## Questions
**A.** Decide whether each of these statements agrees with the text on state dependence on private companies, answering yes or no and quoting the deciding words for each: (i) Elon Musk made his threat about the "Dragon" spacecraft during a dispute with Donald Trump; (ii) carrying out that threat would have left the United States permanently unable to reach the International Space Station; (iii) Palantir is a U.S. corporation.
**B.** According to the text on state dependence on private companies, from the use of which satellite network was the Ukrainian army implicitly threatened with exclusion?

## Excerpt
********************
In recent decades, democratic states have developed a tendency to place themselves into existential dependence on private companies. As such, in many policy fields, private actors such as asset-management-cooperations or Big-Tech-Companies act with power that in some ways rivals that of nation-states.
In the national security arena, the potential risks connected to dependence on such private interests were prominently displayed recently, when Elon Musk, in the course of his dispute with U.S. President Donald Trump, threatened to decommission SpaceX’s “Dragon” spacecraft, which would have left the United States temporarily without the means to reach the International Space Station. This episode forms part of a series of comparable pressures exerted by Musk on the governments of Poland and Ukraine, with the implied threat of excluding the Ukrainian army from use of the Starlink satellite network.
The possibility of democracies being forced to direct their policy decisions at the mercy of a few non-democratically legitimised billionaires owning services necessary for national security, without available alternatives also exists in multiple Western countries through the uptake of services from the controversial U.S. corporation Palantir. Palantir’s software not only poses multiple direct human rights concerns in its application, but also more importantly, though less acknowledged, puts into question the future ability of states to effectively discharge their obligations to protect from human rights violations occasioned by private actors in fulfillment of the right to remedy under Art. 2 (3) ICCPR and the right to equality before courts and tribunals under Art. 14 ICCPR.
********************
## Information

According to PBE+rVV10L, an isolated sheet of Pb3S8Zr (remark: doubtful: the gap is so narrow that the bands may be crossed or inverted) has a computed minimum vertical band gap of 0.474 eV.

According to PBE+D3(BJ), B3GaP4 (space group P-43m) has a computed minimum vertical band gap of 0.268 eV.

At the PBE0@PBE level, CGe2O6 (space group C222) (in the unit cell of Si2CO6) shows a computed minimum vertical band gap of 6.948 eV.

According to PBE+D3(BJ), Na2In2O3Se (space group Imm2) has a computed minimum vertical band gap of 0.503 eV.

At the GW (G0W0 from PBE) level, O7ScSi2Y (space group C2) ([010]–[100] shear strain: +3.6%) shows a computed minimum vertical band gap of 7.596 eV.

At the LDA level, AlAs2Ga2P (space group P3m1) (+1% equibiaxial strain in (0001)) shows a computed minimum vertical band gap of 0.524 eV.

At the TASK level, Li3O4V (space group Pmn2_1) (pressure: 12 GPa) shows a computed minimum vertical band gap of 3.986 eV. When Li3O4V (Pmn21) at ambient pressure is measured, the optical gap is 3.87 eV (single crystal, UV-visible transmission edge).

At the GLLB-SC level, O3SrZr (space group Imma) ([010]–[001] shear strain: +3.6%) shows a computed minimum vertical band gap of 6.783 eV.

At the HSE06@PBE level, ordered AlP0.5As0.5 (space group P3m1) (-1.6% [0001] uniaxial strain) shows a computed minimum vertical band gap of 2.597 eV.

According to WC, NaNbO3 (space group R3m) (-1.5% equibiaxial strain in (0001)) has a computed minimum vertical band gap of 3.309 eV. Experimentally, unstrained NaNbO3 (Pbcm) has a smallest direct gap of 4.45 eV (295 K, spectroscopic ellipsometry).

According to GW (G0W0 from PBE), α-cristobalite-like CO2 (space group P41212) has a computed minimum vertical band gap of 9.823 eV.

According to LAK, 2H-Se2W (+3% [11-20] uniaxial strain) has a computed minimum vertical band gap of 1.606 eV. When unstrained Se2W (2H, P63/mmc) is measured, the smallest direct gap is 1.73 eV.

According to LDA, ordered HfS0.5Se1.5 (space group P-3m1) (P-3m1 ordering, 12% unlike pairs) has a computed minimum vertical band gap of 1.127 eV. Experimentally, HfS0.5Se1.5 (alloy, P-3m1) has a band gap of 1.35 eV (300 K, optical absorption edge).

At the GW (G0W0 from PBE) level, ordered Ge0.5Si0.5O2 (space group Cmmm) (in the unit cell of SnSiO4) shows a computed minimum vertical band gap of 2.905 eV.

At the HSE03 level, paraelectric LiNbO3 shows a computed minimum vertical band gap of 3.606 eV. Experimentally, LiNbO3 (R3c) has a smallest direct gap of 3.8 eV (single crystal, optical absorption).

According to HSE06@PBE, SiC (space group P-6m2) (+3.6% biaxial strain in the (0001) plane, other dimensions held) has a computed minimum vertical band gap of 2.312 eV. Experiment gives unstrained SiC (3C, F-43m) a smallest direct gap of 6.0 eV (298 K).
********************
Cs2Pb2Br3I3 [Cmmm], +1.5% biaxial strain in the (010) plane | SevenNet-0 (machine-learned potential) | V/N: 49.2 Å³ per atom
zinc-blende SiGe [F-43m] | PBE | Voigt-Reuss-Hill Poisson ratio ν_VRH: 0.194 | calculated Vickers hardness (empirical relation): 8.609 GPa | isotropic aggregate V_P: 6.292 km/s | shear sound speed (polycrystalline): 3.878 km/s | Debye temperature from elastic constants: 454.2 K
********************
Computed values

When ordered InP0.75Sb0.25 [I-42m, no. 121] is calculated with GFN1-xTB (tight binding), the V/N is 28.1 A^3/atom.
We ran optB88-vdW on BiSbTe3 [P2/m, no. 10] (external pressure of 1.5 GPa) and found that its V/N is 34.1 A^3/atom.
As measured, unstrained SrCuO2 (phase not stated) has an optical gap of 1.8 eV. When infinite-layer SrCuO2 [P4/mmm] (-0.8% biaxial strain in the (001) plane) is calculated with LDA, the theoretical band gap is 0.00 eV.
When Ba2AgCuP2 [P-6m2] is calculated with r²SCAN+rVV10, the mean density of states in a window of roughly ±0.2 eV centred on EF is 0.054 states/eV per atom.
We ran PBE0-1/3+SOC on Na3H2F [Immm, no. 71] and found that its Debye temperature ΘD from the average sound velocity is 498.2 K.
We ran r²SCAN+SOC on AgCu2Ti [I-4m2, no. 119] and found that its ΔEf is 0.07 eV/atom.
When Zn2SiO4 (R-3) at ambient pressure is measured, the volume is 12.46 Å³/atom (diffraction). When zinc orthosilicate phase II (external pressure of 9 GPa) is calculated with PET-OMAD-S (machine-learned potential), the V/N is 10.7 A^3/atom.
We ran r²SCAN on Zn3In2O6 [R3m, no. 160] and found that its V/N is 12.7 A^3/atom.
********************
## Answers provided
**A.**
(i) Yes: "in the course of his dispute with U.S. President Donald Trump".
(ii) No: "temporarily without the means to reach the International Space Station".
(iii) Yes: "the controversial U.S. corporation Palantir".

**B.** The Starlink satellite network.